The stolen oil painting, “Landscape with Lake,” was donated to the museum and was not part of the museum’s permanent collection, said Norah Diedrich, the museum’s director and chief executive officer.
The painting is described in the FBI file as a landscape in muted pastel colors of pink, purple and blue. “Landscape with Lake” features a lake surrounded by mountains and was in a gilt frame with glass.
Stolen sculpture comes as surprise to artist
New Mexico artist Gordon Snidow is known for his award-winning Western art, depicting cowboys and ranches and western landscapes.
He’s a charter member of the Cowboy Artists of America.

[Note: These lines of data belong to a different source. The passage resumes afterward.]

Computed values

Task: estimate the r²SCAN+rVV10 result for germanium triphosphide (R-3m, rhombohedral).
Answer: modulus of elasticity in shear 41 GPa and Young's modulus E 99 GPa

Task: estimate the r²SCAN result for Rb2CaCdF6 (P4/mcc).
Answer: modulus of elasticity in shear 22 GPa and Young's modulus E 58 GPa

Task: estimate the r²SCAN result for YIr3B (Pc).
Answer: modulus of elasticity in shear 95 GPa and Young's modulus E 251 GPa

Task: estimate the r²SCAN result for InAlP2 (Cm).
Answer: modulus of elasticity in shear 41 GPa and Young's modulus E 105 GPa

Task: estimate the r²SCAN result for Rh3PbO6 (Cmcm, orthorhombic).
Answer: modulus of elasticity in shear 42 GPa and Young's modulus E 111 GPa

Q: What does r²SCAN give for Fe3(BO3)2 (Pnnm)?
A: The modulus of elasticity in shear is 45 GPa and the Young's modulus E is 123 GPa.

Q: What does r²SCAN give for AgCu5Ba4 (Amm2, orthorhombic)?
A: The modulus of elasticity in shear is 12 GPa and the Young's modulus E is 29 GPa.

Q: What does r²SCAN give for Nb4O (I4/mmm, tetragonal)?
A: The modulus of elasticity in shear is 75 GPa and the Young's modulus E is 201 GPa.

Q: What does r²SCAN give for Mg2OSe (Pmmn, orthorhombic)?
A: The modulus of elasticity in shear is 55 GPa and the Young's modulus E is 138 GPa.

Q: What does r²SCAN give for GeAs2O5 (P21, monoclinic)?
A: The modulus of elasticity in shear is 7 GPa and the Young's modulus E is 18 GPa.

Task: estimate the r²SCAN result for Co3MnB4 (Pm, monoclinic).
Answer: modulus of elasticity in shear 143 GPa and Young's modulus E 364 GPa

Q: What does r²SCAN+rVV10 give for 2H-niobium ditelluride?
A: The modulus of elasticity in shear is 22 GPa and the Young's modulus E is 53 GPa.

Task: estimate the GGA-PBEsol result for ZrTi4N5 (I4/m).
Answer: modulus of elasticity in shear 181 GPa and Young's modulus E 448 GPa

Q: What does r²SCAN give for AgPSe (Pnma)?
A: The modulus of elasticity in shear is 14 GPa and the Young's modulus E is 37 GPa.

Q: What does r²SCAN give for RbHf2N3 (P-3m1)?
A: The modulus of elasticity in shear is 85 GPa and the Young's modulus E is 212 GPa.

Task: estimate the r²SCAN result for Be7C2N2 (Fd-3m, cubic).
Answer: modulus of elasticity in shear 227 GPa and Young's modulus E 504 GPa

Q: What does r²SCAN+rVV10 give for LiAuSc6I12 (R-3)?
A: The modulus of elasticity in shear is 18 GPa and the Young's modulus E is 44 GPa.

Task: estimate the r²SCAN result for TaIrSrBaO6 (F-43m, cubic).
Answer: modulus of elasticity in shear 91.6 GPa and Young's modulus E 237 GPa

Task: estimate the r²SCAN result for Sc2HfCO2 (P63/mmc).
Answer: modulus of elasticity in shear 138 GPa and Young's modulus E 334 GPa

Q: What does r²SCAN give for Pb8Cr7OsO32 (P1)?
A: The modulus of elasticity in shear is 21 GPa and the Young's modulus E is 56 GPa.

Task: estimate the r²SCAN+rVV10 result for SrK2B3CN2 (C2, monoclinic).
Answer: modulus of elasticity in shear 26 GPa and Young's modulus E 65 GPa

Q: What does r²SCAN+rVV10 give for CdSnAsP (I212121)?
A: The modulus of elasticity in shear is 28 GPa and the Young's modulus E is 73 GPa.

Q: What does r²SCAN+rVV10 give for Na4Si3B3O12Br (P-43n, cubic)?
A: The modulus of elasticity in shear is 48 GPa and the Young's modulus E is 124 GPa.

Task: estimate the r²SCAN result for Pt3U (P63/mmc, hexagonal).
Answer: modulus of elasticity in shear 43 GPa and Young's modulus E 120 GPa

Task: estimate the r²SCAN result for AlTi5GeSi8 (P-1, triclinic).
Answer: modulus of elasticity in shear 109 GPa and Young's modulus E 261 GPa

Task: estimate the r²SCAN+rVV10 result for ordered Cs0.5Rb0.5CO2 (P21/c, monoclinic).
Answer: modulus of elasticity in shear 10 GPa and Young's modulus E 26 GPa

Q: What does r²SCAN+rVV10 give for CdPb2S3 (P-3m1, trigonal)?
A: The modulus of elasticity in shear is 27 GPa and the Young's modulus E is 73 GPa.

Task: estimate the GGA-PBEsol result for sodium orthoantimonate (P2/c, monoclinic).
Answer: modulus of elasticity in shear 46 GPa and Young's modulus E 114 GPa

Q: What does GGA-PBEsol give for Al3Cr2SiC (Fd-3m, cubic)?
A: The modulus of elasticity in shear is 32 GPa and the Young's modulus E is 89 GPa.

Task: estimate the r²SCAN result for Os3Y2Si5 (Pnnm, orthorhombic).
Answer: modulus of elasticity in shear 104 GPa and Young's modulus E 261 GPa

Measurements on Dy2O3 (Ia-3) find a Young's modulus of 170.5 GPa (ceramic, pore-free). Measurements on Dy2O3 (Mn2O3 type, Ia-3) find a shear modulus of 64.4 GPa (polycrystal, 298 K, resonance).
Q: What does r²SCAN give for dysprosium oxide (R-3m, rhombohedral)?
A: The modulus of elasticity in shear is 44 GPa and the Young's modulus E is 120 GPa.

Q: What does r²SCAN give for Mn3Ir3Pd2 (P4mm)?
A: The modulus of elasticity in shear is 108 GPa and the Young's modulus E is 273 GPa.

{"formula": "gaseous NiHBr", "case": "name: bromohydridonickel", "xc": "ωB97X-D3(BJ)", "harmonic wavenumber (mode 1 of 3 in ascending order) [cm-1]": 281, "harmonic wavenumber (mode 2 of 3 in ascending order) [cm-1]": 333, "harmonic wavenumber (mode 3 of 3 in ascending order) [cm-1]": 1933}
{"formula": "aqueous oxidation of the Si-C bond of Si(OH)3-CH2SiH3 (a cluster model of SiC or SiCO) by peracetic acid", "case": "3 further explicit waters, etchant at 1 mol/L, multistep oxidation", "xc": "ωB97M-V/C-PCM//B3LYP-D4", "remark": "this method missed its lab check; the change with temperature is unreliable; probably too high, as this functional overestimates saddles with a long O-O bond", "log10 of the Eyring rate per bond in s⁻¹ (80 °C, 1 mol/L of etchant)": -13.3}
{"formula": "amorphous phase of In-Ga-Zn-O with 2:1:2 cation stoichiometry", "case": "O atom (bonded to 1 In and 3 Ga; 2.77 Å from the defect) at an O vacancy holding two H (charge +2; as one H on metal and a hydroxyl; the missing O was bonded to 2 In, 1 Ga and 1 Zn; nearest metals Zn at 1.9 Å, In at 2.2 Å, Ga at 2.4 Å, In at 2.6 Å and Zn at 3.2 Å)", "xc": "r²SCAN", "remark": "not checked against measurements; a learned potential made the glass; without the cell's charged background, about 0.2 eV higher per unit of positive charge; with the core hole its sign may differ", "initial-state O 1s binding-energy shift (relative to its element's mean in the defect-free film) [eV]": 0.42, "initial-state O 1s binding-energy shift (relative to the same atom without the defect) [eV]": 0.03}
{"formula": "the gas-phase protolysis TaI5 + HCOOH → Ta(HCOO)I4 + HI", "xc": "PBE0-D3(BJ) on a saddle from the learned potential OrbMol-v2", "remark": "not checked against measurements; DFT didn't confirm this saddle", "transition-state electronic energy relative to the separated reactants (singlet path) [kJ/mol]": -5.8}
{"formula": "NaCl-type SrO–BaO superlattice with (001) orientation", "case": "2 and 1 cation planes in turn, stress-free, space group I4/mmm, pseudocubic axes a ≤ b, single domain at 0 K and fixed strain", "xc": "DFT-LDA", "remark": "not checked against measurements", "permittivity between fields of ±1 MV/cm (normal to the layers)": 60.0, "polarization induced by 1 MV/cm (normal to the layers) [μC/cm²]": 5.22, "energy density stored at 1 MV/cm (normal to the layers) [J/cm³]": 2.31}
{"formula": "W(110)/a-Al2O3/W(110) stack with 6.2 extra O atoms per nm²", "case": "W atom (bonded to 2 O at 2.15 to 2.18 Å and 9 W at 2.63 to 3.14 Å; in the electrode's outer plane) in a stack", "xc": "LAK ΔSCF on r²SCAN geometries", "remark": "atoms' shifts narrowly missed their lab check; one small model of the interface; the stack has a lower, rebuilt form", "core-level W 4f7/2 binding energy (from the Fermi level, calibrated to one measured line) [eV]": 31.29, "core-level W 4f binding-energy shift (relative to the mean line inside the electrode) [eV]": 0.10}
{"formula": "dissociation of adsorbed CH2CH(CH)O into adsorbed CH2CH(C)O and H on Mo(321)", "xc": "r²SCAN+rVV10//rev-vdW-DF2", "remark": "the same calculation in rev-vdW-DF2 missed its lab check", "activation barrier from the adsorbed reactant [eV]": 0.29}
{"formula": "amorphous phase of In-Ga-Zn-O with 3:1:2 cation stoichiometry", "case": "O atom (bonded to 1 In and 2 Zn; 3.65 Å from the defect) at an O vacancy holding one H (charge +1; as H on metal; the missing O was bonded to 1 In, 1 Ga and 2 Zn; nearest metals Ga at 1.7 Å, In at 2.2 Å, Zn at 2.9 Å, Zn at 3.0 Å and Zn at 3.0 Å)", "xc": "LAK on r²SCAN geometries", "remark": "such values missed their lab check; a learned potential made the glass; includes a lasting rearrangement of the glass", "quadrupole coupling C_Q of ¹⁷O [MHz]": 2.23}
{"formula": "(2×1) Si(001) at zero adsorbate coverage", "case": "reaction SiH3Cl(g) → SiH2Cl* + H* (dissociative adsorption) at facing atoms of two dimer rows (bare Si and bare Si), 2.36 nm² cell", "xc": "HSE06-D3(BJ)//r²SCAN+rVV10", "remark": "not checked against measurements", "adsorption energy before reaction (negative if bound) [eV]": -0.60}
{"formula": "Ru (0001), bare", "case": "H2O adsorbed on a full inhibitor layer of butylamine (bound by BuNH2 → C4H10N* + ½ H2; 2.5 per nm²), 1.57 nm² cell", "xc": "r²SCAN+rVV10", "remark": "this method missed its lab check on layers' densities and losses", "molecular adsorption energy (negative if bound) [eV]": -0.66}
{"formula": "amorphous InGaZnO4", "case": "O atom (bonded to 1 In, 1 Ga and 2 Zn; to 2 In, 1 Ga and 1 Zn without the defect; 2.69 Å from the defect) at interstitial H (charge -1; as a hydroxyl; nearest metals Zn at 2.4 Å, Ga at 2.7 Å, In at 2.8 Å, In at 2.9 Å and Zn at 3.3 Å)", "xc": "HSE06 on r²SCAN geometries", "remark": "such values missed their lab check; a learned potential made the glass; metals trap two of the electrons, and in HSE06 such forms are almost never as stable as charge +1; includes a lasting rearrangement of the glass", "quadrupole coupling C_Q of ¹⁷O [MHz]": -3.13}
{"formula": "the reaction cyclo[CCH2CH2CHCH(O)CH2CH2CH]* + O* → cyclo[CCCH2CH2CH(O)CHCH2CH2]* + OH* on Ir(211)", "xc": "r²SCAN+rVV10//rev-vdW-DF2", "remark": "the same calculation in rev-vdW-DF2 missed its lab check", "activation barrier from the separately adsorbed reactants [eV]": 1.80}
{"formula": "tetragonal (P42/nmc) HfO2 with La on 6.25% of the cation sites and Mo on 3.12% of the cation sites", "case": "stress-free, one quasi-random Hf29La2MoO64 cell", "xc": "r²SCAN+rVV10", "remark": "not checked against measurements; the tetragonal cell is distorted, and is tetragonal only on average", "calculated band gap (counting any defect levels) [eV]": 2.41}
{"formula": "dissociation of adsorbed AlH(N(CH3)3) into adsorbed AlH and adsorbed N(CH3)3 on Al-terminated RuAl(100)", "xc": "r²SCAN+rVV10//rev-vdW-DF2", "remark": "this method puts whole depositions too far uphill", "reaction energy (each species adsorbed separately) [eV]": -0.23}
{"formula": "gas-phase reaction CaEt2 → CaHEt + C2H4", "xc": "ωB97M(2)//PBE0-D3(BJ)", "remark": "not checked against measurements; the saddle lies below the separated products", "activation enthalpy at 298 K (one step) [kJ/mol]": 77.1}
{"formula": "gas-phase dissociation Pd(allyl)H⁻ → PdH⁻ + allyl", "xc": "ωB97M-V//ωB97X-D3(BJ)", "remark": "not checked against measurements", "dissociation energy at 0 K [eV]": 1.87}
crystal  theory  remark  result
film of tetragonal ZnSnP2(101) on tetragonal CuInSe2(101), fit 2  r²SCAN+rVV10 with dielectric-dependent hybrid r²SCAN band edges  this method missed its lab check  ΔEv (ZnSnP2 relative to CuInSe2) 0.27 eV; ΔEc (ZnSnP2 relative to CuInSe2) 1.27 eV
R-3m YOF(0001) on Fm-3m BaF2(111)  r²SCAN+rVV10 with HSE06 band edges  -  ΔEv (YOF relative to BaF2) 2.10 eV; ΔEc (YOF relative to BaF2) -0.07 eV
film of B3 BeTe(110) on tetragonal AlInP2(112) [zincblende (110)], fit 4  r²SCAN+rVV10 with dielectric-dependent hybrid r²SCAN band edges  this method missed its lab check  ΔEv (BeTe relative to AlInP2) 0.23 eV; ΔEc (BeTe relative to AlInP2) 0.58 eV
film of trigonal Ge2Sb2Te5(0001) on rhombohedral BaGeF6(11-20)  r²SCAN+rVV10 with HSE06 band edges  -  ΔEv (Ge2Sb2Te5 relative to BaGeF6) 6.08 eV; ΔEc (Ge2Sb2Te5 relative to BaGeF6) -2.14 eV
I4/mmm Sr2TiO4(001) on P21/c Bi2O3(10-1)  r²SCAN+rVV10 with HSE06 band edges  -  ΔEv (Sr2TiO4 relative to Bi2O3) -0.83 eV
film of monoclinic NdCuS2(001) on cubic Li2Te(110)  r²SCAN+rVV10 with HSE06 band edges  4f levels left out  ΔEv (NdCuS2 relative to Li2Te) 0.25 eV; ΔEc (NdCuS2 relative to Li2Te) -0.60 eV
P-4m2 HgCdTe2(100) [zincblende (110)] on Pnma YScO3(001)  r²SCAN+rVV10 with HSE06 band edges  -  ΔEv (HgCdTe2 relative to YScO3) 2.22 eV; ΔEc (HgCdTe2 relative to YScO3) -3.65 eV
film of tetragonal ZnGeAs2(101) on tetragonal CdSnP2(101), fit 3  r²SCAN+rVV10  not checked against measurements  ΔEv (ZnGeAs2 relative to CdSnP2) 0.40 eV; ΔEc (ZnGeAs2 relative to CdSnP2) 0.16 eV
R-3 Y6WO12(10-11) on I41/a SrAu2O4(110)  r²SCAN+rVV10 with HSE06 band edges  -  ΔEv (Y6WO12 relative to SrAu2O4) -0.64 eV; ΔEc (Y6WO12 relative to SrAu2O4) 0.65 eV
film of hexagonal LiO(10-10) on cubic ZnSe(110)  r²SCAN+rVV10 with HSE06 band edges  -  ΔEv (LiO relative to ZnSe) 1.38 eV; ΔEc (LiO relative to ZnSe) 3.40 eV
film of orthorhombic PbO(100) on tetragonal Na2HgO2(001)  r²SCAN+rVV10 with HSE06 band edges  -  ΔEv (PbO relative to Na2HgO2) -0.51 eV; ΔEc (PbO relative to Na2HgO2) -0.40 eV
film of cubic HfO2(110) on tetragonal GeO2(110)  r²SCAN+rVV10 with HSE06 band edges  -  ΔEv (HfO2 relative to GeO2) 0.76 eV; ΔEc (HfO2 relative to GeO2) 2.44 eV
P63mc CuI(11-20) on I41/a NbO2(101)  r²SCAN+rVV10 with HSE06 band edges  -  ΔEv (CuI relative to NbO2) -0.76 eV; ΔEc (CuI relative to NbO2) 0.31 eV
film of sodalite-type Ca4Al6O13(100) on cubic GaN(100)  r²SCAN+rVV10 with HSE06 band edges  -  ΔEv (Ca4Al6O13 relative to GaN) -2.21 eV; ΔEc (Ca4Al6O13 relative to GaN) 0.38 eV
film of cubic InAs(110) on tetragonal InGaSb2(100) [zincblende (110)], fit 3  r²SCAN+rVV10 with dielectric-dependent hybrid r²SCAN band edges  this method missed its lab check  ΔEv (InAs relative to InGaSb2) -0.69 eV; ΔEc (InAs relative to InGaSb2) -0.46 eV
film of cubic InP(110) on tetragonal CdGeAs2(110)  r²SCAN+rVV10 with dielectric-dependent hybrid r²SCAN band edges  not checked against measurements  ΔEv (InP relative to CdGeAs2) -0.47 eV; ΔEc (InP relative to CdGeAs2) 0.61 eV
film of cubic Ba2MgWO6(100) on rhombohedral CuGaO2(01-12)  r²SCAN+rVV10 with HSE06 band edges  -  ΔEv (Ba2MgWO6 relative to CuGaO2) -2.21 eV; ΔEc (Ba2MgWO6 relative to CuGaO2) -0.36 eV
film of half-Heusler YNiSb(110) on cubic CdSe(110)  r²SCAN+rVV10 with HSE06 band edges  -  ΔEv (YNiSb relative to CdSe) 1.54 eV; ΔEc (YNiSb relative to CdSe) 0.55 eV
P63/m Ba4Ta2O9(0001) on I-42m Cu2HgSiTe4(103)  r²SCAN+rVV10 with HSE06 band edges  -  ΔEv (Ba4Ta2O9 relative to Cu2HgSiTe4) -1.70 eV; ΔEc (Ba4Ta2O9 relative to Cu2HgSiTe4) 3.21 eV
film of cubic GaN(110) on hexagonal BeO(11-20)  r²SCAN+rVV10 with HSE06 band edges  -  ΔEv (GaN relative to BeO) 1.95 eV; ΔEc (GaN relative to BeO) -4.64 eV
film of tetragonal AlInAs2(100) [zincblende (110)] on monoclinic La2SiO5(10-1)  r²SCAN+rVV10 with HSE06 band edges  -  ΔEv (AlInAs2 relative to La2SiO5) 3.23 eV; ΔEc (AlInAs2 relative to La2SiO5) -1.61 eV
film of cubic InAs(110) on tetragonal CdZnTe2(100) [zincblende (110)], fit 3  HSE06  this method missed its lab check  ΔEv (InAs relative to CdZnTe2) 0.12 eV; ΔEc (InAs relative to CdZnTe2) -1.13 eV
film of cubic ScN(100) on cubic GaSb(100)  r²SCAN+rVV10 with HSE06 band edges  -  ΔEv (ScN relative to GaSb) -0.72 eV; ΔEc (ScN relative to GaSb) -0.41 eV
film of tetragonal HgCdTe2(100) [zincblende (110)] on orthorhombic Ag2O3(110)  r²SCAN+rVV10 with HSE06 band edges  -  ΔEv (HgCdTe2 relative to Ag2O3) 1.31 eV; ΔEc (HgCdTe2 relative to Ag2O3) 0.04 eV
film of tetragonal AlGaAs2(112) [zincblende (110)] on tetragonal CuGaSe2(110), fit 2  r²SCAN+rVV10 with dielectric-dependent hybrid r²SCAN band edges  not checked against measurements  ΔEv (AlGaAs2 relative to CuGaSe2) -0.03 eV; ΔEc (AlGaAs2 relative to CuGaSe2) 0.51 eV
film of tetragonal AlInP2(100) [zincblende (110)] on tetragonal InGaAs2(100) [zincblende (110)], fit 2  r²SCAN+rVV10 with HSE06 band edges  not checked against measurements  ΔEv (AlInP2 relative to InGaAs2) -0.89 eV; ΔEc (AlInP2 relative to InGaAs2) 0.73 eV
film of tetragonal AgAuF4(110) on trigonal Si3N4(10-10)  r²SCAN+rVV10 with HSE06 band edges  -  ΔEv (AgAuF4 relative to Si3N4) 0.12 eV; ΔEc (AgAuF4 relative to Si3N4) -3.73 eV
film of orthorhombic LiC(112) on orthorhombic InSbS3(001)  r²SCAN+rVV10 with HSE06 band edges  -  ΔEv (LiC relative to InSbS3) -0.94 eV; ΔEc (LiC relative to InSbS3) 1.56 eV
film of tetragonal RuIn3(001) on ferroelectric orthorhombic HfO2(100)  r²SCAN+rVV10 with HSE06 band edges  -  ΔEv (RuIn3 relative to HfO2) 4.50 eV; ΔEc (RuIn3 relative to HfO2) -0.98 eV
film of cubic ScAuSn(110) on orthorhombic Sb2Se3(100)  r²SCAN+rVV10 with HSE06 band edges  -  ΔEv (ScAuSn relative to Sb2Se3) 0.88 eV; ΔEc (ScAuSn relative to Sb2Se3) -0.31 eV
R-3m YOF(0001) on Immm Na2PtO2(010)  r²SCAN+rVV10 with HSE06 band edges  -  ΔEv (YOF relative to Na2PtO2) -2.97 eV; ΔEc (YOF relative to Na2PtO2) 0.50 eV
film of tetragonal ZnSnAs2(100) on tetragonal ZnGeAs2(100), fit 3  HSE06  not checked against measurements  ΔEv (ZnSnAs2 relative to ZnGeAs2) 0.01 eV; ΔEc (ZnSnAs2 relative to ZnGeAs2) -0.37 eV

Calculated properties

According to vdW-DF2, BSi₂Sb [I4̄2d] (at the lattice parameters of BSi₂As) has a mean density of states in a window of roughly ±0.2 eV centred on EF of 0.040 states/eV per atom.
According to r²SCAN+D3(BJ), PdCa₂O₄ [Cmmm] has a heat of formation of -2.17 eV/atom.
At the HSE06 hybrid DFT level, yttrium tantalate (YTaO₄) [C2/m] (remark: doubtful: it includes the strain energy of another functional's geometry) shows a heat of formation of -3.38 eV/atom. In experiments on YTaO4 (M' monoclinic, P2/c), the formation enthalpy is -2067 kJ/mol (powder, 298 K, oxide melt solution calorimetry with literature oxide enthalpies).
According to PBEsol+D3(BJ), Zn₂MgSb₂ [P3̄m1] has a V/N of 21.9 Å^3/atom.
According to HISS, Ag₄Pt₅ [I4/mmm] has a mean density of states in a window of roughly ±0.4 eV centred on EF of 0.342 states/eV per atom.
At the HSE06+D3 level, tetragonal CHN (at 6 gigapascals) (remark: without LO-TO splitting) shows a maximum zone-center phonon frequency (no LO-TO splitting) of 3172 cm⁻¹.
At the HISS level, VMgO₃ [Cmcm] (-0.8% biaxial strain parallel to (100)) shows a V/N of 13.5 Å^3/atom. Experimentally, unstrained VMgO3 (Cmmm) has a volume of 13.88 Å³/atom (diffraction).
At the GW (G0W0@r²SCAN) level, SrSb₂SnO₆ [R3] shows a theoretical bandgap of 4.59 eV.
At the r2SCAN meta-GGA level, RbAs [Cmcm] shows a density ρ of 3.772 g/cc, a mean NN distance of 3.060 Å, a unit cell dimension a of 5.369 Å, a lattice constant b of 12.21 Å, a c-axis lattice parameter of 4.309 Å and a Rb-site bond length averaged over the 15 nearest neighbours of 3.963 Å.
According to WC, AgCuLa₂Mg₂P₄ [Cm] (remark: doubtful: it includes the strain energy of another functional's geometry) has a heat of formation of -0.89 eV/atom.
According to Stillinger-Weber (force field), Hg₄CdSSeTe₃ [Cm] has a V/N of 30.6 Å^3/atom.
At the r2SCAN meta-GGA level, ZnAuZrHf [P4mm] shows a V/N of 18.9 Å^3/atom.
At the DFT (PBEsol) level, VZrTaN₃ [P3] (at the lattice parameters of TaNbVN₃) shows an electrical resistivity at 300 K of 36.6 μΩ·cm.
According to PET-OMat-S+D3(BJ) (machine-learned potential), Ga₂NAs [P3m1] has a lowest Γ-point phonon frequency excluding acoustic modes (imaginary reported as negative) of 46.49 cm⁻¹.
According to DFT (PBEsol), InAlGa2P3As [Pm] has a heat of formation of -0.37 eV/atom.
According to vdW-DF3-opt2, Ni₂TaAs₂ [P3̄m1] (at the lattice parameters of HfNi₂As₂) has a mean density of states in a window of roughly ±0.2 eV centred on EF of 0.493 states/eV per atom.
According to HSE06 hybrid DFT, GaIn₄N₅ [R3m] (remark: doubtful: it includes the strain energy of another functional's geometry) has a heat of formation of 0.01 eV/atom.
At the PET-OMat-S (machine-learned potential) level, Nb₂Ge₃ [I4/mmm] shows a Hill shear modulus of 60.75 GPa, a Hill-averaged Young's modulus of 158.1 GPa, an elastic stiffness coefficient c11 of 178.6 GPa, an elastic stiffness coefficient c12 of 101.5 GPa, an elastic stiffness coefficient c13 of 102.2 GPa and an elastic stiffness coefficient c33 of 235.2 GPa.
According to HSE06 hybrid DFT, B₃N₂As [I4̄m2] (uniaxial strain ∥ [110]: +0.75%) has a theoretical smallest direct gap of 1.991 eV.
According to HSE06 hybrid DFT, Al₄InP₃As₂ [R3m] (at 4.5 gigapascals) has a theoretical bandgap of 1.71 eV.
At the evGW0@PBEsol level, TiAl₂MgO₆ [R3] (ε = -3.6% along [0001], all other strain components zero) shows a theoretical bandgap of 6.54 eV.
At the optB86b-vdW level, Ga₆SbAs₅ [Cm] (remark: doubtful: it includes the strain energy of another functional's geometry) shows a heat of formation of -0.15 eV/atom.
According to DFT (PBEsol), KNaSbH [P3m1] has an elastic Debye temperature θD of 175.8 K.
According to SCAN+rVV10, Ru2Rh4In5Ga [I4mm] has a mean density of states in a window of roughly ±0.4 eV centred on EF of 0.376 states/eV per atom.
According to HSE06 hybrid DFT, Sc₂CuLiTe₄ [I4̄2m] has a V/N of 32.1 Å^3/atom.
At the PET-MAD-S 1.6 (machine-learned potential) level, MgPb₄S₅ [R3̄m] shows a lowest Γ-point phonon frequency excluding acoustic modes (imaginary reported as negative) of 32.16 cm⁻¹.
At the PET-OMat-S (machine-learned potential) level, PbSrSe₂ [P4/mmm] shows a bulk modulus B0 of 42 GPa.
At the HSE06 hybrid DFT level, GaIrGe [F4̄3m] (at the lattice parameters of CoGaGe) shows a lowest Γ-point phonon frequency excluding acoustic modes (imaginary reported as negative) of 242.2 cm⁻¹.
At the DFT (PBEsol) level, ZnNiPtLa [R3m] shows a V/N of 19.0 Å^3/atom.
At the r2SCAN meta-GGA level, SnGe₂SiO₈ [C2/m] (remark: without LO-TO splitting) shows a maximum zone-center phonon frequency (no LO-TO splitting) of 850 cm⁻¹.
At the revM11 level, aluminum monoxycarbide (Al₂CO) [P4̄m2] (+1.5% biaxial strain parallel to (001)) shows a theoretical bandgap of 7.43 eV.
At the r²SCANh level, NbTaSr₂F₁₄ [Pm] (+1.5% biaxial strain parallel to (001)) shows a theoretical bandgap of 6.50 eV.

He made a series of sculptures cast in bronze that he titled “Just a Pinch,” after a tobacco company’s slogan “Just a pinch between your cheek and gum.”
The sculptures show a cowboy dressed in chaps, sitting and taking a break. The FBI report notes there were 40 of the sculptures made.
ABC15 reached out to Snidow, who lives in New Mexico, by phone and email.
He responded in a letter, saying he was unaware Statue No. 20 had been stolen. He said the statues had many collectors. One of those collectors must have commissioned a statue for sale at the Mammen Gallery II in Scottsdale, he said.
The gallery has since closed.
Snidow said he is “amazed” and “perplexed” by the theft.
Update: This statue was recovered in 2023 after a Gilbert man saw this ABC15 story and learned the statue that he inherited from his brother-in-law’s estate matched the FBI’s description of a stolen one. The statue has since been returned to the daughter of the couple who owned the Scottsdale art gallery where it was stolen.